It's often hard to read legalese and figure out the stack of paperwork you receive when starting a new job at a private tech company. Here is a list of documents you should always have in your personal records.
The company's equity incentive plan
A company's equity incentive plan (sometimes called the employee stock option plan) is a document that outlines the company-wide program of awarding or granting various types of equity compensation. The typical flavors are restricted stock, incentive stock options (ISOs), non-qualifying stock options (NSOs), restricted stock units (RSUs), and stock appreciation rights (SARs).
Options are the most common award for employees, so this discussion will default to documents relating to options. The plan will also describe the process for granting and exercising stock options. Importantly, it will often set out some transfer restrictions, including the company's right of first refusal.
The grant documents issue your options (or other awards). These documents typically include a Notice of Grant and a Stock Option Agreement. The Notice of Grant will list, among other things, the number of shares for which you have an option to purchase, the exercise price, the vesting commencement date, the vesting schedule, and the expiration date of the options. The Stock Option Agreement will describe in detail the terms of your grant, including the mechanics by which you can exercise, exactly how the vesting schedule works, and the restrictions in place around your options.
The document by which you exercise your options is usually called a Notice of Exercise. It will include the number of shares you are exercising your option for, the price per share, and the total price paid. Sometimes, the company will also include some disclosure regarding the tax consequences of exercising your options. The company should also provide you with IRS Form 3921, which provides the fair market value (FMV) of the stock at the time of exercise; otherwise, the company should provide you with the FMV.
Once you exercise your options, you will often receive and sign a Shareholder Agreement or Restricted Stock Agreement. Whereas the Stock Option Agreement governs the terms of your options, this agreement will govern the terms of your share ownership. Important provisions here include your rights to information, your right to vote your shares, transfer restrictions, and the company's right of first refusal.

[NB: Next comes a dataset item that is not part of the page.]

["Si", 0.1662, 0.1682, 0.0533], ["Si", 0.3319, 0.499, 0.053], ["Si", 0.5004, 0.8336, 0.0537], ["Si", 0.4995, 0.3336, 0.0541], ["Si", 0.6656, 0.6674, 0.0533], ["Si", 0.8336, 0.9993, 0.0541], ["Si", 0.666, 0.1664, 0.0547], ["Si", 0.8327, 0.4995, 0.054], ["Si", 0.9996, 0.8325, 0.0547], ["Si", 0.0002, 0.3338, 0.054], ["C", 0.1667, 0.5, 0.0674], ["C", 0.3333, 0.8333, 0.0674], ["C", 0.1667, 1.0, 0.0674], ["C", 0.3333, 0.3333, 0.0674], ["C", 0.5, 0.6667, 0.0674], ["C", 0.5, 0.1667, 0.0674], ["C", 0.6667, 0.5, 0.0674], ["C", 0.8333, 0.8333, 0.0674], ["C", 0.6667, 1.0, 0.0674], ["C", 0.8333, 0.3333, 0.0674], ["C", 0.0, 0.6667, 0.0674], ["C", 0.0, 0.1667, 0.0674], ["Si", 0.1667, 0.5, 0.1081], ["Si", 0.3333, 0.8333, 0.1081], ["Si", 0.1667, 1.0, 0.1081], ["Si", 0.3333, 0.3333, 0.1081], ["Si", 0.5, 0.6667, 0.1081], ["Si", 0.5, 0.1667, 0.1081], ["Si", 0.6667, 0.5, 0.1081], ["Si", 0.8333, 0.8333, 0.1081], ["Si", 0.6667, 1.0, 0.1081], ["Si", 0.8333, 0.3333, 0.1081], ["Si", 0.0, 0.6667, 0.1081], ["Si", 0.0, 0.1667, 0.1081], ["C", 0.1667, 0.6667, 0.1216], ["C", 0.3333, 0.0, 0.1216], ["C", 0.1667, 0.1667, 0.1216], ["C", 0.3333, 0.5, 0.1216], ["C", 0.5, 0.8333, 0.1216], ["C", 0.5, 0.3333, 0.1216], ["C", 0.6667, 0.6667, 0.1216], ["C", 0.8333, 0.0, 0.1216], ["C", 0.6667, 0.1667, 0.1216], ["C", 0.8333, 0.5, 0.1216], ["C", 0.0, 0.8333, 0.1216], ["C", 0.0, 0.3333, 0.1216], ["Si", 0.1667, 0.6667, 0.1621], ["Si", 0.3333, 0.0, 0.1621], ["Si", 0.1667, 0.1667, 0.1621], ["Si", 0.3333, 0.5, 0.1621], ["Si", 0.5, 0.8333, 0.1621], ["Si", 0.5, 0.3333, 0.1621], ["Si", 0.6667, 0.6667, 0.1621], ["Si", 0.8333, 0.0, 0.1621], ["Si", 0.6667, 0.1667, 0.1621], ["Si", 0.8333, 0.5, 0.1621], ["Si", 0.0, 0.8333, 0.1621], ["Si", 0.0, 0.3333, 0.1621], ["C", 1.0, 0.5, 0.1755], ["C", 0.1667, 0.8333, 0.1755], ["C", 0.0, 0.0, 0.1755], ["C", 0.1667, 0.3333, 0.1755], ["C", 0.3333, 0.6667, 0.1755], ["C", 0.3333, 0.1667, 0.1755], ["C", 0.5, 0.5, 0.1755], ["C", 0.6667, 0.8333, 0.1755], ["C", 0.5, 1.0, 0.1755], ["C", 0.6667, 0.3333, 0.1755], ["C", 0.8333, 0.6667, 0.1755], ["C", 0.8333, 0.1667, 0.1755], ["Si", 1.0, 0.5, 0.2162], ["Si", 0.1667, 0.8333, 0.2162], ["Si", 0.0, 0.0, 0.2162], ["Si", 0.1667, 0.3333, 0.2162], ["Si", 0.3333, 0.6667, 0.2162], ["Si", 0.3333, 0.1667, 0.2162], ["Si", 0.5, 0.5, 0.2162], ["Si", 0.6667, 0.8333, 0.2162], ["Si", 0.5, 1.0, 0.2162], ["Si", 0.6667, 0.3333, 0.2162], ["Si", 0.8333, 0.6667, 0.2162], ["Si", 0.8333, 0.1667, 0.2162], ["C", 0.1667, 0.6667, 0.2297], ["C", 0.3333, 0.0, 0.2297], ["C", 0.1667, 0.1667, 0.2297], ["C", 0.3333, 0.5, 0.2297], ["C", 0.5, 0.8333, 0.2297], ["C", 0.5, 0.3333, 0.2297], ["C", 0.6667, 0.6667, 0.2297], ["C", 0.8333, 0.0, 0.2297], ["C", 0.6667, 0.1667, 0.2297], ["C", 0.8333, 0.5, 0.2297], ["C", 0.0, 0.8333, 0.2297], ["C", 0.0, 0.3333, 0.2297], ["H", 0.1667, 0.6667, 0.2527], ["H", 0.3333, 0.0, 0.2527], ["H", 0.1667, 0.1667, 0.2527], ["H", 0.3333, 0.5, 0.2527], ["H", 0.5, 0.8333, 0.2527], ["H", 0.5, 0.3333, 0.2527], ["H", 0.6667, 0.6667, 0.2527], ["H", 0.8333, 0.0, 0.2527], ["H", 0.6667, 0.1667, 0.2527], ["H", 0.8333, 0.5, 0.2527], ["H", 0.0, 0.8333, 0.2527], ["H", 0.0, 0.3333, 0.2527], ["O", 0.0053, 0.3405, 0.8416], ["O", 0.7145, 0.0196, 0.6653], ["O", 0.8356, 0.6079, 0.6906], ["In", 0.4061, 0.5919, 0.831], ["O", 0.1458, 0.3188, 0.786], ["Si", 0.6765, 0.643, 0.7956], ["O", 0.3473, 0.1661, 0.9647], ["O", 0.6853, 0.7797, 0.7251], ["O", 0.2844, 0.3787, 0.6764], ["O", 0.3939, 0.4528, 0.9051], ["In", 0.1102, 0.1455, 0.7602], ["O", 0.2423, 0.5459, 0.8664], ["O", 0.1394, 0.0806, 0.9028], ["O", 0.4828, 0.18, 0.9196], ["O", 0.8758, 0.8991, 0.6799], ["In", 0.2451, 0.7963, 0.8022], ["O", 0.2295, 0.5868, 0.8059], ["O", 0.1775, 0.3156, 0.6262], ["O", 0.3639, 0.6745, 0.9641], ["O", 0.7855, 0.3864, 0.8298], ["O", 0.3255, 0.1529, 0.6206], ["O", 0.9332, 0.9433, 0.7473], ["O", 0.5778, 0.634, 0.6803], ["In", 0.7083, 0.2542, 0.9028], ["O", 0.8138, 0.1557, 0.9677], ["O", 0.7224, 0.4387, 0.8874], ["O", 0.6501, 0.8265, 0.6248], ["Si", 0.2595, 0.6559, 0.8944], ["Si", 0.1548, 0.2391, 0.6583], ["Si", 0.1453, 0.3713, 0.8605], ["Si", 0.1156, 0.632, 0.7296], ["Si", 0.1776, 0.0217, 0.6345], ["O", 0.6843, 0.3351, 0.6222], ["Si", 0.9686, 0.8393, 0.825], ["O", 0.9491, 0.7912, 0.859], ["In", 0.3295, 0.2642, 0.922], ["O", 0.4945, 0.228, 0.8315], ["O", 0.4958, 0.4872, 0.9637], ["Si", 0.8579, 0.4661, 0.6966], ["Si", 0.7692, 0.0292, 0.9441], ["O", 0.8702, 0.011, 0.874], ["O", 0.1681, 0.5467, 0.92], ["O", 0.9188, 0.0655, 0.9285], ["O", 0.0333, 0.5356, 0.7018], ["O", 0.6184, 0.5013, 0.8177], ["Si", 0.9922, 0.0991, 0.8974], ["Si", 0.5809, 0.9049, 0.6462], ["In", 0.8561, 0.7327, 0.7275], ["In", 0.7637, 0.7042, 0.657], ["O", 0.3807, 0.577, 0.715], ["Si", 0.9947, 0.8161, 0.9529], ["O", 0.4898, 0.0185, 0.9662], ["O", 0.8481, 0.671, 0.6225], ["O", 0.4278, 0.9525, 0.8237], ["In", 0.262, 0.1739, 0.8233], ["O", 0.9965, 0.1903, 0.6704], ["O", 0.7663, 0.384, 0.725], ["In", 0.6056, 0.9226, 0.8045], ["O", 0.4606, 0.378, 0.7216], ["O", 0.9981, 0.4983, 0.9653], ["O", 0.4485, 0.0579, 0.7318], ["In", 0.7886, 0.6449, 0.8939], ["O", 0.6675, 0.0362, 0.9191], ["O", 0.8485, 0.679, 0.966], ["In", 0.8341, 0.4712, 0.7648], ["O", 0.5821, 0.0934, 0.8697], ["O", 0.3185, 0.6542, 0.6231], ["O", 0.9759, 0.4809, 0.6234], ["In", 0.4822, 0.6288, 0.9336], ["Si", 0.7783, 0.9471, 0.7398], ["Si", 0.635, 0.3585, 0.8163], ["O", 0.7577, 0.1326, 0.8171], ["O", 0.1725, 0.8717, 0.625], ["Si", 0.4117, 0.8961, 0.7373], ["O", 0.9499, 0.3948, 0.7906], ["Si", 0.1273, 0.4566, 0.7834], ["O", 0.1836, 0.1025, 0.6646], ["O", 0.0455, 0.7599, 0.808], ["O", 0.1428, 0.8253, 0.9654], ["Si", 0.8579, 0.0417, 0.6819], ["O", 0.557, 0.7994, 0.8428], ["O", 0.6874, 0.8737, 0.9629], ["O", 0.64, 0.3034, 0.9658], ["O", 0.1314, 0.3491, 0.961], ["O", 0.9109, 0.3244, 0.9207], ["O", 0.5376, 0.6647, 0.793], ["O", 0.6334, 0.3155, 0.7824], ["O", 0.5173, 0.5067, 0.6235], ["Si", 0.3292, 0.4027, 0.7126], ["O", 0.6729, 0.7377, 0.9065], ["Si", 0.4557, 0.0711, 0.8486], ["O", 0.5156, 0.9794, 0.6248], ["In", 0.6414, 0.8945, 0.8834], ["O", 0.8074, 0.7799, 0.8114], ["O", 0.2962, 0.1596, 0.7787], ["Si", 0.0469, 0.4221, 0.9408], ["O", 0.8328, 0.0705, 0.7153], ["O", 0.203, 0.7547, 0.8808], ["O", 0.055, 0.0122, 0.8187], ["O", 0.0261, 0.0062, 0.6216], ["O", 0.254, 0.7841, 0.7227], ["In", 0.4016, 0.5648, 0.6494], ["Si", 0.8284, 0.3421, 0.6359], ["O", 0.142, 0.5336, 0.7527], ["Si", 0.5271, 0.7266, 0.7033], ["O", 0.9997, 0.6681, 0.7461], ["In", 0.134, 0.8957, 0.8858], ["O", 0.1787, 0.2837, 0.7261], ["O", 0.7374, 0.6071, 0.7663], ["O", 0.7224, 0.9825, 0.7679], ["O", 0.5235, 0.8617, 0.7206], ["O", 0.8168, 0.3561, 0.67], ["O", 0.0898, 0.2711, 0.888], ["O", 0.4751, 0.7832, 0.67], ["O", 0.9809, 0.7881, 0.9188], ["O", 0.0036, 0.9636, 0.966], ["In", 0.4728, 0.2384, 0.749], ["O", 0.4046, 0.8554, 0.7716], ["Si", 0.4953, 0.1617, 0.9534], ["Si", 0.8685, 0.2967, 0.8211], ["O", 0.271, 0.3598, 0.841], ["O", 0.2959, 0.0456, 0.8575], ["O", 0.8335, 0.2008, 0.6232], ["O", 0.4284, 0.7475, 0.9024]]}, "definitions": "The barrier for holes is the channel's valence edge less the insulator's, and that for electrons is the insulator's conduction edge less the channel's. By our own rule, the glass's valence edge passes over one filled level for every 20 anions, which in oxides usually puts it 0.2 to 0.7 eV under the highest, and with nitrogen can put it further. Its conduction edge passes over up to as many empty levels that are spread over fewer than ten atoms.", "run_times": ["r²SCAN and HSE06 on the channel's crystal (8 atoms): 8 s on 16 vCPUs (Intel Xeon).", "melt, quench and vibrations of the glass with PET-MAD, 6 runs (112 atoms): 920 to 2,417 s each on 4 vCPUs (AMD EPYC, Intel Xeon).", "r²SCAN relaxation of the glass in the DFT code, 6 runs (112 atoms): 175 to 340 s each on 16 vCPUs (AMD EPYC, Intel Xeon).", "levels of the glass in the DFT code, once with HSE06 and twice with dielectric-dependent PBE0, 6 runs (112 atoms): 229 to 602 s each on 16 vCPUs (AMD EPYC, Intel Xeon).", "melt and quench of the insulator on the channel with PET-MAD, 10 runs (292 atoms): 1,297 to 2,616 s each on 16 vCPUs (AMD EPYC).", "r²SCAN relaxation of the stack in the DFT code, 10 runs (388 atoms): 229 to 1,146 s each on 16 vCPUs (AMD EPYC, Intel Xeon)."]}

Once you exercise your options, the company (or the company's outside legal counsel) may issue you share certificates. It's important to keep the physical share certificates safely, but also keep a PDF version handy. Take note of the legends on the certificates, which contain important information about transfer restrictions. More recently, companies are using equity administration platforms to manage share issuance and ownership instead of issuing physical share certificates.
Recently, some companies have started including provisions in their by-laws that materially affect your rights as a stockholder. Such provisions include restrictions on your ability to sell your shares and hoops you'd have to jump through to do so. For this reason, it's good to request the by-laws from the company or at least get written confirmation that there are no provisions that materially impact your rights as a shareholder.
If you leave the company, you will be provided a separation letter, often called a “Letter of Termination”. Don't worry, it's technically called termination even if you resign. It's important to read this carefully and keep it on file. If you have options, the separation letter will inform you how many options you have vested, the exercise price, and how long you have to exercise those options (for ISOs, it is 90 days from your last official day of employment.